Eagle & Pearl Jewelers (colloquially known as Eagle & Pearl) is an American jewelry retailer headquartered in Colorado. In 2020, it celebrated its 290th anniversary and is one of the world's oldest jewelry stores still in operation. It sells gemstone, pearl and unique designer gold and sterling silver jewelry. Eagle & Pearl is known for partnering with internationally acclaimed award-winning jewelry designers from around the world.

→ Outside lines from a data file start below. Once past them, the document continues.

Computed values

Within r²SCAN+U+rVV10, orthorhombic CrScO2Br2 (Pmm2, #25) is found to have a shortest Cr–O distance of 2.01 Å, a shortest Sc–O distance of 2.04 Å, a shortest Cr–Br distance of 2.49 Å and a shortest Sc–Br distance of 2.64 Å.
Within DFT (r2SCAN), orthorhombic Ir2Si (iridium silicide) (Pnma, #62) is found to have a plasma frequency of 3.18 eV, an rms electron group velocity at EF of 3.45 ×10⁵ m/s, an interconnect figure of merit ρλ of 17.8 ×10⁻¹⁶ Ω m², a minimum unscreened plasma frequency of 2.72 eV, an ωp,max of 3.43 eV and a ρλ along the most favorable axis of 15.4 ×10⁻¹⁶ Ω m².
Within DFT (r2SCAN), recoil-free γ-ray resonance absorption by antimony-121 in monoclinic Pd6Ba2SbTe (C2/m, #12) is found to have a δ(Sb) relative to InSb of 2.48 mm/s, a signed quadrupole coupling constant (QCC) of Sb of -2.52 mm/s, a main component Vzz of the EFG tensor at Sb of 5.75 ×10²¹ V/m² and a η of the EFG at Sb of 0.39.
Within r²SCAN+U+rVV10, tetragonal N2H8V3O8 (P4bm, #100) is found to have a mean atoms-in-molecules (AIM) charge on N of -1.15 e, a mean atoms-in-molecules (AIM) charge on H of 0.50 e, a mean atoms-in-molecules (AIM) charge on V of 2.23 e and a mean atoms-in-molecules (AIM) charge on O of -1.05 e.
Within hybrid DFT (HSE06), triclinic CmCl5 (P-1, #2) is found to have a calculated electronic band gap of 4.41 eV.
Within DFT (r2SCAN), CuMg2F6 (Cmce) is found to have an effective valence band density of states (300 K) of 9.3e+20 cm^-3, a splitting between the top valence band and the next same-spin band of 0.00 eV and an energy offset to the valence-band maximum of the other spin channel of 0.45 eV.
Within r²SCAN+rVV10, tetragonal FrMg4P3 (francium magnesium phosphide) (P4/mmm, #123) is found to have a P 3p orbital occupancy per atom of 5.0 and a band center ε_3p − E_VBM of occupied P states of -1.58 eV.
Within r²SCAN+rVV10, monoclinic TlGeBr2Cl (Cm, #8) is found to have an energy above hull (E_hull) of 46 meV per atom, an energy of cohesion of 2.96 eV atom⁻¹, a crystal density of 4.86 g/cc and a formation energy E_f calculated with spin–orbit coupling (SOC) of -0.781 eV atom⁻¹.
Within DFT (r2SCAN), monoclinic AgPbC2O6 (C2/c, #15) is found to have an E_form of -1.18 eV atom⁻¹.
Within DFT (r2SCAN), Zr2TiNi4Sb4 (Pm) is found to have a main component Vzz of the EFG tensor at Ti of -2.34 ×10²¹ V/m², a η of the EFG at Ti of 0.56, a Ti NQCC (absolute value) of 14.0 MHz and a highest Ti NQR frequency of 2.90 MHz.
Within r²SCAN+U, trigonal Li3Fe2GaO6 (lithium iron gallium oxide) (P-3m1, #164) is found to have a magnetization M of 0.00 μB/atom.
Sr2Sn2N (P21/m) was studied in r²SCAN+rVV10, where its width of the hyperbolic region equals 0.39 eV and its mean interband ε″ (800–2500 nm) equals 5.2.
Within DFT (r2SCAN), CaRuPF (P4/nmm) is found to have a Ru NQCC (absolute value) of 70.2 MHz, a highest Ru NQR frequency of 21.1 MHz, a main component Vzz of the EFG tensor at P of -3.19 ×10²¹ V/m², a η of the EFG at P of 0.00, a main component Vzz of the EFG tensor at F of 0.13 ×10²¹ V/m² and a η of the EFG at F of 0.00.
Within DFT (r2SCAN), cubic InV4Se8 (indium vanadium selenide) (F-43m, #216) is found to have an E_form of -0.93 eV atom⁻¹.
Within DFT (r2SCAN), tetragonal intermetallic MgZrHg2 (P4/mmm, #123) is found to have a ⟨V_Bader⟩(Mg) of 6.5 Å3, a ⟨V_Bader⟩(Zr) of 16.9 Å3 and a ⟨V_Bader⟩(Hg) of 29.6 Å3.
hexagonal intermetallic Ca2ZnSn3 (P6_3/mmc, #194) was studied in DFT (r2SCAN), where its solar absorptivity of the opaque material equals 48 %, its visible light transmittance of a 10 nm film equals 13 %, its width of the hyperbolic region equals 0.00 eV and its mean interband ε″ (800–2500 nm) equals 7.5.
Within DFT (r2SCAN), monoclinic BaNiN3 (barium nickel nitride) (C2/m, #12) is found to have a mh* (2° from a) of 3.2 m_e and a hole effective mass along b of 26 m_e.
Within r²SCAN+rVV10, orthorhombic Ba5P4 (barium phosphide) (Pnma, #62) is found to have a Pugh's ratio B/G of 1.93, a longitudinal acoustic velocity of 3.67 km s⁻¹, a sound velocity vT (shear mode) of 2.03 km s⁻¹, an average speed of sound of 2.26 km s⁻¹, a Debye temperature θD of 212 K and a κph,min of 0.42 W m⁻¹ K⁻¹.
monoclinic AgGeO5As (C2/c, #15) was studied in DFT (r2SCAN), where its electron effective mass equals 0.32 m_e.
tetragonal intermetallic Ti5FeZn4 (P4/mmm, #123) was studied in DFT (r2SCAN), where its main component Vzz of the EFG tensor at Fe equals 0.05 ×10²¹ V/m² and its η of the EFG at Fe equals 0.00.
Within DFT (r2SCAN), rhombohedral intermetallic Y2Fe5Co12 (R-3m, #166) is found to have a nearest-neighbour Fe–Fe distance of 2.33 Å, a shortest Fe–Co distance of 2.39 Å and a shortest Y–Co distance of 2.99 Å.
tetragonal Ag2KSbS4 (I-42m, #121) was studied in r²SCAN+rVV10, where its electron effective mass equals 0.28 m_e.
hexagonal Hf5Ge4 (hafnium germanide) (P6_3/mcm, #193) was studied in DFT (r2SCAN), where its small-sphere absorption in water over the 400–700 nm range equals 13 μm²/μm³ and its small-sphere absorption in water over the 700–1350 nm range equals 5.0 μm²/μm³.
Within DFT (r2SCAN), Hf6AuGa (Pm-3) is found to have a mean atoms-in-molecules (AIM) charge on Hf of 0.65 e, a mean atoms-in-molecules (AIM) charge on Au of -2.35 e and a mean atoms-in-molecules (AIM) charge on Ga of -1.52 e.
triclinic C4H20Cl4CoN2O4 (P-1, #2) was studied in r²SCAN+U+rVV10, where its Co NQCC (absolute value) equals 113 MHz and its highest Co NQR frequency equals 23.2 MHz.
Within r²SCAN shifted to the HSE06 gap, tetragonal MgZn2F6 (magnesium zinc fluoride) (P4_2/mnm, #136) is found to have an ordinary index no at 589 nm (E ⊥ c) of 1.45 and a refractive index nc at 589 nm of 1.48.
Within DFT (r2SCAN), Sr2CuAu (P21/m) is found to have a (ρλ)_max (worst transport axis) of 27.0 ×10⁻¹⁶ Ω m².
Within DFT (r2SCAN), LuGa (Cmcm) is found to have a Ga NQCC (absolute value) of 12.9 MHz and a highest Ga NQR frequency of 7.28 MHz.
triclinic C11H23Cl2NSi2Ti (P-1, #2) was studied in r²SCAN+rVV10 shifted to the HSE06 gap, where its refractive index at 589 nm in a direction 45° from the a axis equals 1.76, its refractive index at 589 nm in a direction 48° from the a axis equals 1.77 and its RI at 589 nm (32° from the c axis) equals 1.81.
BaIrP (P213) was studied in DFT (r2SCAN), where its bulk modulus K equals 101 GPa.
monoclinic SnAl2OCl6 (P2_1/c, #14) was studied in r²SCAN+rVV10, where its modulus of elasticity in shear equals 6.0 GPa, its Young's modulus of elasticity equals 15.6 GPa, its Poisson ratio equals 0.29, its crystal density equals 2.58 g/cc, its bulk modulus (K) equals 12.2 GPa and its universal anisotropic index equals 0.94.
Within r²SCAN+rVV10 shifted to the HSE06 gap, orthorhombic NaLiPaTe3 (sodium lithium protactinium telluride) (Cmcm, #63) is found to have a calculated absorption onset relative to the band gap of 0.38 eV, an absorption threshold for vertical transitions at α = 10 μm⁻¹ of 3.56 eV, an α at 589 nm (direct transitions only) of 0.00 per μm and an ideal solar conversion efficiency of a 0.5 micron thick PV cell without phonon-assisted absorption of 8.8 %.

Eagle & Pearl was founded in 1730 by the jouaillier (high jeweler) Francois (Francis) Fleuriau [1]and later Peter Parquot,[2][3][4] a fellow French descendant whose trade cards were written in English and French and whose family had relocated to England from France in the early 1700s. Eagle & Pearl has remained family owned since its founding and the current co-owner is Peter's 6th great grandson and John Treweek's, who operated what became the main store on Princes Court, London, 4th great grandson. The family moved the business from the U.K. to the U.S. in 2005, moving away from traditional brick and mortar stores to online retail. At present, Eagle & Pearl operates only in the United States.

History

Establishment

Founded in 1730 by Francois (Francis) Fleuriau, a "jouaillier & orfeure", (high jeweler and goldsmith), the first Eagle and Pearl store was located on Duke Street, London, United Kingdom[5] and later joined in 1744 by Peter Parquot,[6][7] who with the sum of 800 British pounds bequeathed to him on 9 June 1743 by Jean Maillefaud,[8] the brother of his wife Susanna Patras Maillefaud, who was a granddaughter of Jean Jacques Maillefaud, a Counselor to King Louis XIV. The money left to Peter by Jean financed his first store on Kings Road, facing Nassau Street, in St. Ann's, London.[4] Peter began his apprenticeship as a jeweler with Andrew Mayaffre, a French jouaillier, in Convent Garden, London, on 28 November 1730.[9] Until 1750, Eagle and Pearl produced jewelry in house mainly for noble exiles from France and accepted purchases on credit, but Francois and Peter later moved to accept both credit and cash. Shortly after 1750 jewelry was priced with fixed prices, a practice first introduced in 1750 by Palmer's of London Bridge.[10]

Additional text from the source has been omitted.